A problem with this mesh is that some triangle are crossing physical border, such as the region between the outer tip of the eyebrow, the tip of the ear and the temple. This will become a larger issue in the caricature section.

2. Midway Face

We can apply affine transformations on each of the triangles and then apply a linear interpolation between the two morphed image as a midway product. Below is the morph between the two set of images when the morph factor is 0.5.
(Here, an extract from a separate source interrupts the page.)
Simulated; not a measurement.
{"formula": "Ca3Cr2Si4O14", "space_group": "C2/c", "property": "refractive index and optical absorption", "method": {"name": "r²SCAN+U by independent particles, moved to HSE06's gap, without excitons, local fields, phonons or spin–orbit coupling", "program": "dft", "known_error": "We have no test on magnets, and in our tests on 54 other crystals with direct gaps over 1.2 eV, it missed the refractive index measured below the gap by 3% on average."}, "notes": ["In a magnet one shift for all transitions is crude, and those within an ion's own shell, which colour many such crystals, are missing.", "The onsets share the error of HSE06's gap. In our tests on 44 magnetic insulators of 3d metals, HSE06 missed the measured gap, mostly an edge of absorption, by 0.7 eV on average, and was usually too wide.", "Coordinates of k are in the reciprocal axes of the conventional cell.", "The remaining notes are on the crystal's structure and ground state.", "In our tests on oxides, the gap in r²SCAN with a U missed measured ones by 0.5 eV on average, and was about as often too wide as too narrow.", "r²SCAN+U can choose the wrong magnetic order, or give one to a crystal that really has none."], "structure": {"cell": {"a": 16.971, "b": 7.579, "c": 10.002, "beta": 124.21}, "sites": [["Ca", "4e", 0, 0.3356, 0.25], ["Ca", "8f", 0.2015, 0.0309, 0.4628], ["Cr", "4a", 0, 0, 0], ["Cr", "4e", 0, 0.7953, 0.25], ["Si", "8f", 0.1278, 0.3357, 0.6526], ["Si", "8f", 0.1718, 0.2934, 0.149], ["O", "8f", 0.0574, 0.4064, 0.6984], ["O", "8f", 0.0718, 0.0285, 0.7285], ["O", "8f", 0.0856, 0.1959, 0.5049], ["O", "8f", 0.0915, 0.1732, -0.0003], ["O", "8f", 0.1638, 0.4989, 0.0882], ["O", "8f", 0.1805, 0.288, 0.3161], ["O", "8f", 0.2278, 0.2755, 0.8259]], "relaxed_in": "r²SCAN+U (U = 1 eV on Cr)", "starting_structure": "a calculated one from the Materials Project"}, "values": {"refractive_index_at_long_wavelengths": 1.75, "electronic_permittivity": 3.05, "refractive_index_at_589_nm": 1.77, "refractive_index_at_589_nm_by_polarisation": {"at 17° from a": 1.75, "along b": 1.76, "at 17° from c": 1.79}, "birefringence_at_long_wavelengths": 0.039, "birefringence_at_589_nm": 0.043, "abbe_number": 53, "onset_of_direct_absorption_at_1_per_μm_eV": 5.53, "onset_above_band_gap_eV": 1.2, "onset_of_direct_absorption_at_10_per_μm_eV": 5.95, "direct_absorption_at_589_nm_per_μm": 0, "efficiency_of_an_ideal_solar_cell_0.5_μm_thick_by_direct_absorption_percent": 0.0}, "ground_state": {"method": "r²SCAN+U", "program": "dft", "energy_above_hull_meV_per_atom": 57, "magnetic_order": "ferrimagnetic"}, "notes_on_the_results": {"notes": ["Every transition is moved up by 1.52 eV, which makes the least direct gap 4.33 eV, as in HSE06. That is also its band gap.", "The transition across r²SCAN+U's least direct gap, at the zone-boundary point k = (0.5, 0.5, 0), is forbidden or nearly so: its Kane energy 2|p|²/m is under 0.01 eV. The first transition at that point whose mean Kane energy is 1 eV or more lies 2.86 eV higher.", "Direct absorption that is under 1 per μm, but can still matter in a thick piece, begins at the least direct gap of 4.33 eV.", "Some polarisation reaches 1 per μm at 5.19 eV, and each has done so by 5.55 eV. But they don't all reach it at once until 5.74 eV.", "Up to 11 eV, the mean ε₂, smoothed by 0.1 eV, has peaks of 0.47 at 5.9 eV, 0.49 at 6.3 eV, 2.8 at 7.4 eV and 2.6 at 9.3 eV.", "The remaining notes are on the crystal's structure and ground state.", "Its opposed Cr moments are equal, as in an antiferromagnet, and it counts as ferrimagnetic only because no symmetry relates their sites."]}, "run_times": {"this_property": ["HSE06 single point with band energies (46 atoms, 16 k-points, bands at 3 k-points, spin-polarised): 72 s on 32 vCPUs (AMD EPYC).", "r²SCAN+U single point with independent-particle optics (46 atoms, 128 k-points, 330 bands, k·p interpolation between the k-points, spin-polarised): 4.0 min on 16 vCPUs (AMD EPYC).", "r²SCAN+U single point with independent-particle optics (46 atoms, 128 k-points, 1 k-point for the optics, 118 empty bands, spin-polarised): 3.2 min on 16 vCPUs (Intel Xeon).", "Together these used 2.6 vCPU-hours."]}}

Note that the morph on the hair is noticeably worse than the other part. This is due to the fact that we do not have keypoints on the hair. Even if we have, since the growth of hair is not a linear transformation, it will be hard to achieve the morph between short and long hair.

3. The Morph Sequence

Below is the morph on the two sets.

Bells and Whistles

Additionally, we apply a whole body transformation between a legit Saber figurine and the Saber figurine known as the "Evil God".

Note that the result on the right sleeve, the dress and the ribbon are significant worse than the other part. This is NOT due to a wrong set of control points. The cause of the sleeve morph error is that it is touching the dress in one of the image, and the algorithm is not able to interpolate white background from pure blue color. The other two are due to the slight difference in perspectives in the two images. This set of images contains more than 100 control points, and the difference cause some triangles to twist and overlap on itself, causing the issue.

4. Average Face

The dataset we used is a public face dataset called All-Age-Faces. The images in this dataset spans from 1-year-old to 80-year-old, and the majority are asians. As an Asian myself, it is easier to extrapolate using a dataset as the same ethnicity with me. We (me and ) took a random subset of 310 images across all ages.

The images are annotated by hand by me and Haohan Lin (course id acl). By find the average shape and morph all faces into the average shape for all images and each sub-population, we got the following average face for each group.

all images age 0-9 age 11-20 age 21-30 age 31-40 age 41-60 age 61-80
all images
female
male
my face morphed into the average shape the average face morphed into my shape

5. Caricature: Extrapolating from Mean

We can extrapolate the shape and color using the mean image from the previous section. Below is the caricature created with factor of 0.5, using mean of different population.

w.r.t. all images w.r.t. all male w.r.t. all age 20s w.r.t. all male 20s

The shape and the imperfections of the face are emphasized by the extrapolation.

However, due to the undesirable mesh described in the first section, the temple in the caricatures are noticeably angular. This problem is lessened in the last image since the difference between the photo and the mean of the small sub-population is smaller. The problem can be fixed by a manually tweaked mesh or just add more control points.

6. Bells and Whistles: Changing Characteristics

We can also change gender or age of the image by adding the difference between the target population and the source population to both the control points and the image itself.

task reference source image reference target image result
change gender to female
change age to 0s
change age to 60s

The algorithm does a pretty good job at changing the shape and features into the target population.